How accelerating automation is positively disrupting industries

David Snell on the advantages and change management challenges of deploying robotic process automation.
David Snell

David Snell

If CIOs are not already looking at RPA as a digital enablement to their digital strategy, they are already behind the eight ball a little bit

David Snell

A bank slashed the time it would approve an application for credit from 21 days to 11 minutes, by deploying robotic process automation (RPA).

With RPA, the bank was able to process all paperwork and data for credit, criminal and employment checks, to determine whether the bank should be lending more money to a customer.

For David Snell, an independent sourcing advisor, this case study is just one of the ways RPA brings “positive disruption” to industries.

“Its potential to positively disrupt the workplace is incredible, while its potential to disrupt the outsourcing market is far reaching,” says Snell, who was New Zealand country manager for Alsbridge (now part of Information Services Group).

He argues RPA and related automation technologies should already be on the agenda for CIOs.

“If CIOs are not already looking at RPA as a digital enablement to their digital strategy, they are already behind the eight ball a little bit,” Snell tells CIO New Zealand.

“Early adopters are already starting to see significant benefits and not only in their own operations,” he states.

He predicts there will be a rise in the uptake of RPA, because of the net benefits of potential productivity, cost savings and better CX (customer experience).

Apart from banking, RPA has practical applications in insurance, healthcare and manufacturing according to a white paper written by Craig Nelson, Alsbridge managing director and now partner at Information Services Group.

“RPA is a disruptive and game-changing technology that presents an opportunity to adapt, change and achieve significant results,” writes Nelson.

Though before embarking implementing RPA, ICT managers need to assess the interests of key stakeholders, their current and desired states of operation, their existing talent pool and senior executive willingness to sponsor the integration of human and virtual labour, according to the paper.

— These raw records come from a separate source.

ML-DFT (r2SCAN) gives Nb5Si3 on Ge(110) an interface energy of 1.19 J/m².

ML-DFT (r2SCAN) predicts that F-terminated diamond(110) covered by TiC has an interface energy of -3.79 J/m².

ML-DFT (r2SCAN) gives H-terminated diamond(111) covered by PdCoO2 an interface energy of -0.97 J/m².

ML-DFT (r2SCAN) predicts that Si(111) covered by MoPt2Si3, with In segregation has an interface energy of 0.73 J/m².

ML-DFT (r2SCAN) gives Ge(111) covered by V3Pd an interface energy of 0.33 J/m².

ML-DFT (r2SCAN) gives GaP(110) covered by Ti5Ge3 an interface energy of 0.25 J/m².

ML-DFT (r2SCAN) predicts that 4H-SiC(000-1) covered by SrVO3 has an interface energy of -1.76 J/m².

ML-DFT (r2SCAN) predicts that CdZnTe2(110) covered by HfRu has an interface energy of 1.03 J/m².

RPA sponsors, Nelson believes, must be prepared to address three questions:

  • How will work processes change?
  • How will skills requirements change?
  • How will the organisation change?

Big data challenge

Snell, on the other hand, links the take-up of RPA to the challenges of data management.

“Getting data into the right place in a usable form is massive and it continues to be a big challenge for a lot of the organisations,” he states.

“Unless you are able to feed that data in those powerful algorithms, you really are not going to get the results that will give you some predictive capabilities.”

For Snell, the most important part of an RPA deployment is change management.

“The technology is not difficult,” he states, but there will always be “people, politics and an appetite for change” that will be involved in the deployment.